• [WHAT THIS TASK INVOLVES]: Below is a listing. Quote from it, exactly, the lines from the one containing "Q: What does DFT-r2SCAN give for Cu2ZrTe2Se" down to the one containing "Task: estimate the r2SCAN+rVV10 result for Ga2GeSe", both ends included, and nothing else.

• [RECORD SET]:
DFT results

Q: What does r2SCAN+rVV10 give for Sr2PBr (R-3m)?
A: The κL along a at 300 K (BTE, r2SCAN) is 2.88 W/(m K), the b-axis lattice thermal conductivity at 300 K from the Boltzmann transport equation with r2SCAN is 2.88 W/(m K), the lattice thermal conductivity κL in the c direction at 300 K from the phonon BTE with the r2SCAN functional is 1.78 W/(m K), the mean free path above which phonons carry half of the heat at 300 K (Boltzmann transport, r²SCAN) is 13.1 nm, the average lattice thermal conductivity κL at 300 K without isotope scattering (Boltzmann transport equation, r2SCAN) is 2.53 W/(m K) and the relative weight of four-phonon processes in the scattering of heat-conducting phonons at 300 K (r2SCAN Boltzmann transport) is 22.4 %.

Q: What does DFT-r2SCAN give for wurtzite ZnO (P63mc)?
A: The κL along a at 300 K (BTE, r2SCAN) is 46.45 W/(m K), the b-axis lattice thermal conductivity at 300 K from the Boltzmann transport equation with r2SCAN is 46.45 W/(m K), the lattice thermal conductivity κL in the c direction at 300 K from the phonon BTE with the r2SCAN functional is 52.90 W/(m K), the mean free path above which phonons carry half of the heat at 300 K (Boltzmann transport, r²SCAN) is 120.0 nm, the average lattice thermal conductivity κL at 300 K without isotope scattering (Boltzmann transport equation, r2SCAN) is 53.85 W/(m K) and the relative weight of four-phonon processes in the scattering of heat-conducting phonons at 300 K (r2SCAN Boltzmann transport) is 14.5 %.
In the lab, ZnO (P63mc) shows a thermal conductivity of 60 W/(m K) (wurtzite, in the basal plane) and a thermal conductivity of 54 W/(m K) (single crystal, along c, 300 K).

Q: What does r2SCAN+rVV10 give for Cu2MgSiSe4 (Pmn21)?
A: The κL along a at 300 K (BTE, r2SCAN) is 3.75 W/(m K), the b-axis lattice thermal conductivity at 300 K from the Boltzmann transport equation with r2SCAN is 2.99 W/(m K), the lattice thermal conductivity κL in the c direction at 300 K from the phonon BTE with the r2SCAN functional is 3.68 W/(m K), the mean free path above which phonons carry half of the heat at 300 K (Boltzmann transport, r²SCAN) is 115.8 nm, the average lattice thermal conductivity κL at 300 K without isotope scattering (Boltzmann transport equation, r2SCAN) is 3.52 W/(m K) and the relative weight of four-phonon processes in the scattering of heat-conducting phonons at 300 K (r2SCAN Boltzmann transport) is 13.6 %.

Q: What does r2SCAN+rVV10 give for Bi2Te2Se (R-3m)?
A: The κL along a at 300 K (BTE, r2SCAN) is 2.45 W/(m K), the b-axis lattice thermal conductivity at 300 K from the Boltzmann transport equation with r2SCAN is 2.45 W/(m K), the lattice thermal conductivity κL in the c direction at 300 K from the phonon BTE with the r2SCAN functional is 0.74 W/(m K), the mean free path above which phonons carry half of the heat at 300 K (Boltzmann transport, r²SCAN) is 35.6 nm, the average lattice thermal conductivity κL at 300 K without isotope scattering (Boltzmann transport equation, r2SCAN) is 1.89 W/(m K) and the relative weight of four-phonon processes in the scattering of heat-conducting phonons at 300 K (r2SCAN Boltzmann transport) is 7.5 %.
In the lab, it shows a thermal conductivity of 1.26 W/(m K) (in the basal plane, 300 K, less the electrons' part, lattice part) and a thermal conductivity of 1.56 W/(m K) (total, zero Seebeck coefficient).

Q: What does DFT-r2SCAN give for La3YO6 (R-3)?
A: The κL along a at 300 K (BTE, r2SCAN) is 7.62 W/(m K), the b-axis lattice thermal conductivity at 300 K from the Boltzmann transport equation with r2SCAN is 7.62 W/(m K), the lattice thermal conductivity κL in the c direction at 300 K from the phonon BTE with the r2SCAN functional is 6.59 W/(m K), the mean free path above which phonons carry half of the heat at 300 K (Boltzmann transport, r²SCAN) is 92.8 nm, the average lattice thermal conductivity κL at 300 K without isotope scattering (Boltzmann transport equation, r2SCAN) is 7.28 W/(m K) and the relative weight of four-phonon processes in the scattering of heat-conducting phonons at 300 K (r2SCAN Boltzmann transport) is 3.0 %.

Q: What does DFT-r2SCAN give for chalcopyrite CuAlS2?
A: The κL along a at 300 K (BTE, r2SCAN) is 7.13 W/(m K), the b-axis lattice thermal conductivity at 300 K from the Boltzmann transport equation with r2SCAN is 7.13 W/(m K), the lattice thermal conductivity κL in the c direction at 300 K from the phonon BTE with the r2SCAN functional is 6.90 W/(m K), the mean free path above which phonons carry half of the heat at 300 K (Boltzmann transport, r²SCAN) is 318.9 nm, the average lattice thermal conductivity κL at 300 K without isotope scattering (Boltzmann transport equation, r2SCAN) is 7.08 W/(m K) and the relative weight of four-phonon processes in the scattering of heat-conducting phonons at 300 K (r2SCAN Boltzmann transport) is 14.0 %.

Task: estimate the DFT-r2SCAN result for Cu2CdGeTe2S2 (C2).
Answer: κL along a at 300 K (BTE, r2SCAN) 3.75 W/(m K), b-axis lattice thermal conductivity at 300 K from the Boltzmann transport equation with r2SCAN 3.87 W/(m K), lattice thermal conductivity κL in the c direction at 300 K from the phonon BTE with the r2SCAN functional 3.84 W/(m K), mean free path above which phonons carry half of the heat at 300 K (Boltzmann transport, r²SCAN) 122.7 nm, average lattice thermal conductivity κL at 300 K without isotope scattering (Boltzmann transport equation, r2SCAN) 3.79 W/(m K) and relative weight of four-phonon processes in the scattering of heat-conducting phonons at 300 K (r2SCAN Boltzmann transport) 13.0 %

Task: estimate the DFT-r2SCAN result for Al2SiS (I-42d).
Answer: κL along a at 300 K (BTE, r2SCAN) 24.13 W/(m K), b-axis lattice thermal conductivity at 300 K from the Boltzmann transport equation with r2SCAN 24.13 W/(m K), lattice thermal conductivity κL in the c direction at 300 K from the phonon BTE with the r2SCAN functional 23.68 W/(m K), mean free path above which phonons carry half of the heat at 300 K (Boltzmann transport, r²SCAN) 110.3 nm, average lattice thermal conductivity κL at 300 K without isotope scattering (Boltzmann transport equation, r2SCAN) 24.15 W/(m K) and relative weight of four-phonon processes in the scattering of heat-conducting phonons at 300 K (r2SCAN Boltzmann transport) 7.8 %

Q: What does r2SCAN+rVV10 give for K4CdAs2 (R-3m)?
A: The κL along a at 300 K (BTE, r2SCAN) is 1.30 W/(m K), the b-axis lattice thermal conductivity at 300 K from the Boltzmann transport equation with r2SCAN is 1.30 W/(m K), the lattice thermal conductivity κL in the c direction at 300 K from the phonon BTE with the r2SCAN functional is 1.12 W/(m K), the mean free path above which phonons carry half of the heat at 300 K (Boltzmann transport, r²SCAN) is 18.7 nm, the average lattice thermal conductivity κL at 300 K without isotope scattering (Boltzmann transport equation, r2SCAN) is 1.25 W/(m K) and the relative weight of four-phonon processes in the scattering of heat-conducting phonons at 300 K (r2SCAN Boltzmann transport) is 9.8 %.

Q: What does DFT-r2SCAN give for ZrSn2O6 (P-31m)?
A: The κL along a at 300 K (BTE, r2SCAN) is 17.68 W/(m K), the b-axis lattice thermal conductivity at 300 K from the Boltzmann transport equation with r2SCAN is 17.68 W/(m K), the lattice thermal conductivity κL in the c direction at 300 K from the phonon BTE with the r2SCAN functional is 15.59 W/(m K), the mean free path above which phonons carry half of the heat at 300 K (Boltzmann transport, r²SCAN) is 76.2 nm, the average lattice thermal conductivity κL at 300 K without isotope scattering (Boltzmann transport equation, r2SCAN) is 17.45 W/(m K) and the relative weight of four-phonon processes in the scattering of heat-conducting phonons at 300 K (r2SCAN Boltzmann transport) is 2.4 %.

Q: What does DFT-r2SCAN give for CdZn2S3 (Cc)?
A: The κL along a at 300 K (BTE, r2SCAN) is 11.09 W/(m K), the b-axis lattice thermal conductivity at 300 K from the Boltzmann transport equation with r2SCAN is 9.83 W/(m K), the lattice thermal conductivity κL in the c direction at 300 K from the phonon BTE with the r2SCAN functional is 10.74 W/(m K), the mean free path above which phonons carry half of the heat at 300 K (Boltzmann transport, r²SCAN) is 228.4 nm, the average lattice thermal conductivity κL at 300 K without isotope scattering (Boltzmann transport equation, r2SCAN) is 10.85 W/(m K) and the Γ_4ph/Γ_total of heat-carrying phonons (r2SCAN, 300 K) is 17.4 %.

Task: estimate the r2SCAN+rVV10 result for kesterite-type Cu2ZnGeS4.
Answer: κL along a at 300 K (BTE, r2SCAN) 9.24 W/(m K), b-axis lattice thermal conductivity at 300 K from the Boltzmann transport equation with r2SCAN 9.24 W/(m K), lattice thermal conductivity κL in the c direction at 300 K from the phonon BTE with the r2SCAN functional 9.13 W/(m K), mean free path above which phonons carry half of the heat at 300 K (Boltzmann transport, r²SCAN) 152.2 nm, average lattice thermal conductivity κL at 300 K without isotope scattering (Boltzmann transport equation, r2SCAN) 9.31 W/(m K) and relative weight of four-phonon processes in the scattering of heat-conducting phonons at 300 K (r2SCAN Boltzmann transport) 14.4 %

Q: What does DFT-r2SCAN give for Cu2ZrTe2Se (C2/m)?
A: The κL along a at 300 K (BTE, r2SCAN) is 1.97 W/(m K), the b-axis lattice thermal conductivity at 300 K from the Boltzmann transport equation with r2SCAN is 3.64 W/(m K), the lattice thermal conductivity κL in the c direction at 300 K from the phonon BTE with the r2SCAN functional is 1.56 W/(m K), the mean free path above which phonons carry half of the heat at 300 K (Boltzmann transport, r²SCAN) is 53.9 nm, the average lattice thermal conductivity κL at 300 K without isotope scattering (Boltzmann transport equation, r2SCAN) is 2.43 W/(m K) and the relative weight of four-phonon processes in the scattering of heat-conducting phonons at 300 K (r2SCAN Boltzmann transport) is 7.8 %.

Task: estimate the r2SCAN+rVV10 result for Ga2GeSe (I-42d).
Answer: κL along a at 300 K (BTE, r2SCAN) 10.77 W/(m K), b-axis lattice thermal conductivity at 300 K from the Boltzmann transport equation with r2SCAN 10.77 W/(m K), lattice thermal conductivity κL in the c direction at 300 K from the phonon BTE with the r2SCAN functional 10.20 W/(m K), mean free path above which phonons carry half of the heat at 300 K (Boltzmann transport, r²SCAN) 92.1 nm, average lattice thermal conductivity κL at 300 K without isotope scattering (Boltzmann transport equation, r2SCAN) 10.85 W/(m K) and relative weight of four-phonon processes in the scattering of heat-conducting phonons at 300 K (r2SCAN Boltzmann transport) 10.7 %

Task: estimate the DFT-r2SCAN result for Ga2SiS (I-42d).
Answer: κL along a at 300 K (BTE, r2SCAN) 12.91 W/(m K), b-axis lattice thermal conductivity at 300 K from the Boltzmann transport equation with r2SCAN 12.91 W/(m K), lattice thermal conductivity κL in the c direction at 300 K from the phonon BTE with the r2SCAN functional 13.53 W/(m K), mean free path above which phonons carry half of the heat at 300 K (Boltzmann transport, r²SCAN) 180.7 nm, average lattice thermal conductivity κL at 300 K without isotope scattering (Boltzmann transport equation, r2SCAN) 13.30 W/(m K) and relative weight of four-phonon processes in the scattering of heat-conducting phonons at 300 K (r2SCAN Boltzmann transport) 8.8 %

Task: estimate the DFT-r2SCAN result for wurtzite-derived Zn2PN3.
Answer: κL along a at 300 K (BTE, r2SCAN) 29.54 W/(m K), b-axis lattice thermal conductivity at 300 K from the Boltzmann transport equation with r2SCAN 26.75 W/(m K), lattice thermal conductivity κL in the c direction at 300 K from the phonon BTE with the r2SCAN functional 33.59 W/(m K), mean free path above which phonons carry half of the heat at 300 K (Boltzmann transport, r²SCAN) 327.9 nm, average lattice thermal conductivity κL at 300 K without isotope scattering (Boltzmann transport equation, r2SCAN) 31.36 W/(m K) and relative weight of four-phonon processes in the scattering of heat-conducting phonons at 300 K (r2SCAN Boltzmann transport) 5.5 %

• [TASK SOLUTION]:
Q: What does DFT-r2SCAN give for Cu2ZrTe2Se (C2/m)?
A: The κL along a at 300 K (BTE, r2SCAN) is 1.97 W/(m K), the b-axis lattice thermal conductivity at 300 K from the Boltzmann transport equation with r2SCAN is 3.64 W/(m K), the lattice thermal conductivity κL in the c direction at 300 K from the phonon BTE with the r2SCAN functional is 1.56 W/(m K), the mean free path above which phonons carry half of the heat at 300 K (Boltzmann transport, r²SCAN) is 53.9 nm, the average lattice thermal conductivity κL at 300 K without isotope scattering (Boltzmann transport equation, r2SCAN) is 2.43 W/(m K) and the relative weight of four-phonon processes in the scattering of heat-conducting phonons at 300 K (r2SCAN Boltzmann transport) is 7.8 %.

Task: estimate the r2SCAN+rVV10 result for Ga2GeSe (I-42d).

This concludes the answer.